Carson Carroll | Issue Nine Interview


Tell us a bit about yourself, your background and your work

I am an interdisciplinary artist with a background in photography, and a recently found appreciation for repurposed plastic and a longing to be immersed in a space. My style and practice is continually evolving as I experiment with a variety of mediums, subject matter, and techniques of creating. But at the current moment one can find me in the studio documenting pieces of litter, scanning words of advice written on vintage postcards, and sewing large pieces of plastic together.

I grew up in the Lowcountry of South Carolina but went inland to earn my BFA from Winthrop University, and now reside on the border of the Carolinas. I come from a family of seven with four younger brothers, meaning my childhood was loud, loving, and chaotic. During my childhood I was lucky to learn about the importance of both family and connection, which can be found as influences in my work. Up until I went to college, I lived on the coast and I learned early on about the power of the ocean and our choices in regards to the environment. Both of which encouraged my most influential work, TIDES UP.

What potential do you feel artists have to help bring about change?

What I admire most about art, is the unlimited amount of choices an artist has available to make. Every time an artist picks up a pen, a brush, a roll of film, a piece of clay, a line of thread, and/or their own hands, they have an infinite amount of potential to bring about change. However, it is their choice on how much, or how little, and in what context the change occurs.

Tell us about the themes you purse in your work?

My work presented in Extinction deals with themes of environmental awareness and human impact, but in my other work one can find themes of memory, self-healing, and transition. Although I find my creative practice often shifting and covering a range of themes, underneath the constant change is the foundation of connection. I continually question how myself, the viewers, the subject, the material, the process and the space are all connected with one another. And while all of the previous aspects might change from one project to another, there is a thin thread that leads to connect them all together.

What art do you most identify with?

Despite my background being in photography, recently I have found myself identifying more with interactive installation art more than anything else. I I love being fully immersed in a space and being able to experience art with my whole being.

Is there something you couldn’t live without in your studio? What is your most essential tool?

I could not live without my sketchbooks. I always have a few lying around in my studio, in various bags, and in my car. My thoughts are constantly racing and in order to keep a hold of ideas and to calm my head I use sketchbooks. Doesn’t matter what I use to write in it as long as I have one at my side. Sketchbooks are my main source of organization during a project, but really anything that will allow me to capture and/or work through an idea such as the notes section in my phone, a napkin at lunch, and/or the ears of a fellow artist or friend is an essential tool for me. I am continually working with different subject matter and materials, so being able to create an archive of thoughts regarding a project, is key.

What place do you think artists have in the political sphere?

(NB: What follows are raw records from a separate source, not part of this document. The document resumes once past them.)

DFT results

| crystal | symmetry | system | method | result |
|---|---|---|---|---|
| Al<sub>4</sub>AgAu<sub>3</sub>La<sub>2</sub> | C222 | - | BEEF-vdW | electronic density of states near the Fermi level (within about 0.4 eV) 0.564 states/eV per atom |
| Pt<sub>3</sub>Ge<sub>2</sub> | Cmcm | - | PBEsol | electronic density of states near the Fermi level (within about 0.4 eV) 0.384 states/eV per atom |
| B20 NiSi | - | - | optB88-vdW | electronic density of states near the Fermi level (within about 0.4 eV) 0.356 states/eV per atom |
| Co3Pd2CuSe8 | R3m | Pt substituting for Pd (4-fold site), 1 in 4 | r2SCAN | electronic density of states near the Fermi level (within about 0.4 eV) 0.415 states/eV per atom |
| Hf<sub>3</sub>Si | I-4 | - | r2SCAN+D3(BJ)-ATM | electronic density of states near the Fermi level (within about 0.4 eV) 0.801 states/eV per atom |
| Cu<sub>5</sub>Rh<sub>4</sub> | I4/mmm | neutral nitrogen interstitial defect, 27-atom cell | MS1 | electronic density of states near the Fermi level (within about 0.4 eV) 0.930 states/eV per atom |
| Pd<sub>3</sub>NiRh<sub>8</sub>Ti<sub>4</sub> | I4/mmm | - | PBEsol | electronic density of states near the Fermi level (within about 0.4 eV) 0.842 states/eV per atom; energy of mixing ΔE<sub>mix</sub> (reference states: TiRh<sub>2</sub>Ni and TiRh<sub>2</sub>Pd, both in space group P4/mmm) 3.128 meV atom⁻¹ |
| Ni<sub>2</sub>InBiO<sub>6</sub> | R3 | magnesium-on-bismuth substitution, 1 in 4 | SCAN+rVV10 | electronic density of states near the Fermi level (within about 0.4 eV) 0.213 states/eV per atom; spin polarization near the Fermi level 54.02 %; net spin magnetisation per cell 7.002 Bohr magnetons; largest local magnetic moment (spin contribution) 1.434 Bohr magnetons |
| Pt4Pd5Ge4 | P-1 | neutral Ge vacancy, 26-atom cell | LDA | electronic density of states near the Fermi level (within about 0.4 eV) 0.439 states/eV per atom |
| CrGa4 | R-3m | Co substituting for Cr, 1 in 5 | r2SCAN+rVV10 | electronic density of states near the Fermi level (within about 0.4 eV) 0.275 states/eV per atom |
| Zr<sub>3</sub>Sc<sub>2</sub>N<sub>4</sub> | P-3m1 | bismuth-on-scandium substitution, 1 in 8 | r2SCAN | electronic density of states near the Fermi level (within about 0.4 eV) 0.337 states/eV per atom |
| ordered W<sub>0.2</sub>Mo<sub>0.8</sub>N | P-6m2 | oxygen-on-nitrogen substitution (site 3 of 3), 1 in 20 | optPBE-vdW | electronic density of states near the Fermi level (within about 0.4 eV) 0.547 states/eV per atom |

If artists choose to put themselves in the political sphere, then it is their job to both ignite and continue conversation surrounding issues brought up in that sphere.

What do you feel the role of artist and photographers is in society?

I think artist and photographers’ role in society is simply to respond. To respond to what is around them, respond to how the world makes them feel, respond to other people, and so on. In what way they respond and who they share their responses with, is up to the artist. A favorable aspect about being an artist is the ability to create dialogue. And while I think artists have an unlimited amount of choices when it comes to creating, I do hope they will choose to respond to the world around them in a way that will generate conversation.

Are there any upcoming exhibitions or projects in the works?

I am working on a continuation of my coastal pollution project, but this time the litter comes from the state mandated walking/hiking/running/biking trails in the area where I currently live. With the new segment of this project I hope I will not only be able to continue to bring awareness to environmental issues, but that I will also be able to evolve the research and making process that I established when I created my work from the coast.